Individual cities and the Town of Walls set their own millage at their local government level to complete your property tax statement.
“I’m really excited about all we are able to accomplish without a tax increase,” said Supervisors Board President Mark Gardner on Tuesday. “Expenses of running the county grow each year so it costs more each year to run the county, but we’ve been able to maintain that because of our county’s growth,” now estimated at approximately 188,000 people.
County Administrator Vanessa Lynchard pointed to the many projects the county has been able to accomplish in the past few years, including Holly Springs Road, which she said would see about $17.45 million budgeted for Fiscal Year 2022 from all sources, she said.
“That’s a combination of local, state, and federal funds,” Gardner later explained. “We received about $13 million from the federal government and about $7 million from the state government.”
The construction work on Holly Springs includes raising the road level about 10 feet and adding five bridges along the roadway that floods over and stops through traffic over a half-dozen times a year.
Extending Nail Road, the Nail Road-Polk Lane Extension and the Swinnea Road extension from Starlanding to Bankston also are attracting money in the next fiscal year.
The county administrator made some comparisons to the county’s budget of 10 years ago, when the value of a general mill was about $1.268 million. In this year’s budget, that general mill will be worth about $1.896 million, indicating how the county has been able to do more while keeping the millage rate the same.
The total budget in Fiscal Year 2012 was $143.22 million, compared to the more than $325 million for Fiscal Year 2022, Lynchard said.
An item in the budget that Supervisor Lee Caldwell is especially pleased about are plans for the construction of an Agricultural Education Center. It would be located west of U.S. Highway 51 on Star Landing Road.
“We have about 200 acres there,” Caldwell said. “It will be developed into a large agri-park, with walking trails, and a horse trail around it.
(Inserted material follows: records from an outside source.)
Formula; Space group; System; Method; Remark; Result
AuPd₂NiSn₂; P3m1; -; r²SCAN; -; "lattice parameter a 4.473 Å; unit cell dimension c 5.734 Å; calculated density 11.79 g/cc; mean nearest-neighbor separation 2.669 Å"
TiTaFeNi; F4̄3m; -; r2SCAN+rVV10; doubtful; magnetic moment 0.0 μ_B/atom
Sc4RhCo2Cd; R-3m; -; GGA-PBEsol; -; "electronic DOS in a window of about ±0.2 eV centered on the Fermi energy 0.573 states/eV per atom; degree of spin polarisation around E_F 3.49 %; largest single-site spin moment (m_max) 0.276 μB"
Fe₂GaC; P6₃/mmc; -; GGA-PBEsol; not the ground state; "elastic modulus C13 163.6 GPa; elastic modulus C33 296.9 GPa; elastic modulus C44 72.90 GPa; largest single-site spin moment (m_max) 0.783 μB; polycrystalline Poisson's ratio ν (Hill average) 0.353; longitudinal acoustic velocity (polycrystalline average) 6.126 km/s"
Ca3Ag3As2Sb; P-62m; -; MS1; -; mean atomic volume 22 Å3/atom
C4F6; R-3m; at 3 GPa; HSE06+D3; -; mean atomic volume 12 Å3/atom
La₃FeO₆; Cmc2₁; -; PBE+U; -; mean atomic volume 16 Å3/atom
Ga₄Al₄P₅As₃; Pmm2; at 8 GPa; r²SCAN; -; "energy at which optical absorption first reaches 10 per micrometre 3.355 eV; 589 nm reflectivity 28.05 %; real refractive index (589 nm) 3.251; imaginary part of the refractive index at 589 nm 0.032; real refractive index (193 nm) 1.802"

DFT results

Within r2SCAN meta-GGA, YRh<sub>3</sub>B<sub>2</sub> in P6/mmm is found to have a volume of 13.1 Å³ per atom. Ti2W4Tc in I4/mmm was studied in phonons alone in PBEsol, at 300 K, where its 300 K mean free path of conduction electrons equals 12.2 nm. Within DFT (PBE), Mg<sub>3</sub>Hg<sub>2</sub> in P4/mbm is found to have an enthalpy of formation of -0.20 eV/atom. Within r2SCAN meta-GGA, Sr2HgWO6 in Fm-3m is found to have an effective mass of electrons of 2.93 m_e. Within r2SCAN+rVV10, Ca<sub>4</sub>In<sub>2</sub>N in Cmmm is found to have a density of 3.90 g cm⁻³, an energy above the convex hull of competing phases of -35 meV/atom, a cohesive energy E<sub>c</sub> of 3.52 eV/atom and a total density of states (TDOS) at E<sub>F</sub> of 0.30 per eV per atom. Experimentally, Ca4In2N (tetragonal) has a density of 3.82 g/cm³ (X-ray density from lattice parameters). Within DFT (PBEsol), KPt<sub>2</sub>Te<sub>2</sub> in P6<sub>3</sub>/mmc is found to have an electron-phonon resistivity at 300 K of 29.0 uOhm cm. Within r2SCAN+rVV10, NaCu2S2 in P-3m1 is found to have a solar absorptance α<sub>s</sub> (flat surface) of 59 %, a localised surface plasmon Q factor (−ε<sub>1</sub>/ε<sub>2</sub>) for 1064 nm light of 2.22, a reflectivity at 1064 nm of 68 %, a visible light transmittance of a film 10 nm thick of 85 %, a polarization contrast in reflectance at 1064 nm of 41 points and a ratio of the second-largest to the largest principal plasma energy of 1. Within r2SCAN meta-GGA, rutile (TiO<sub>2</sub>) is found to have a theoretical energy band gap of 2.22 eV. Experiment gives it a band gap of 3.0 eV (rutile, direct).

We are going to move our Extension Office and Farm Services into that area.” The supervisor added that about 18 acres of the land is already pegged for the planned National Guard Armory that was set in motion a couple of years ago.
Caldwell said it is hoped the county’s 4-H program can grow through the project, which would also include ball fields and tennis courts.
She said the project should be let out for bids in January for the first phase of $11.7 million with a completion time frame of about two years.
FIGHT4DESOTO DONATION: Leaders of the Fight4DeSoto non-profit group that organized opposition to Olive Branch’s annexation bid Tuesday gave DeSoto County officials funds to help pay for a park in the Lewisburg area. Jamie Ross of Fight4DeSoto said the check they are writing for the Lewisburg Community Park is $7,383.79.
“We wanted to earmark that and donate to the county for the park that’s going in on Craft Road across from Lewisburg schools,” Ross said.
Primarily from the Lewisburg area but also representing the entire county area Olive Branch sought to annex, Fight4DeSoto spent months raising funds for its legal fight against the city’s efforts, which would have added about 50 square miles to the city limits.
Chancery Judge Percy Lynchard heard testimony and in early April determined Olive Branch’s annexation would be limited to about 18 square miles.
The court trial involved the City of Olive Branch, City of Hernando, and DeSoto County. The county was involved for residents in the unincorporated areas of Lewisburg, Bridgetown, Pleasant Hill, Cedar View, and Center Hill that were facing annexation by Olive Branch.
“There’s not enough I can say about how hard you guys worked and we were glad to help you,” Supervisor Michael Lee told Ross and others representing Fight4DeSoto. “This donation is going to be well spent and will help make that a nice little park there.”
With the annexation fight now finished, Fight4DeSoto is dissolving to avoid having to continue filing quarterly reports to maintain a non-profit status.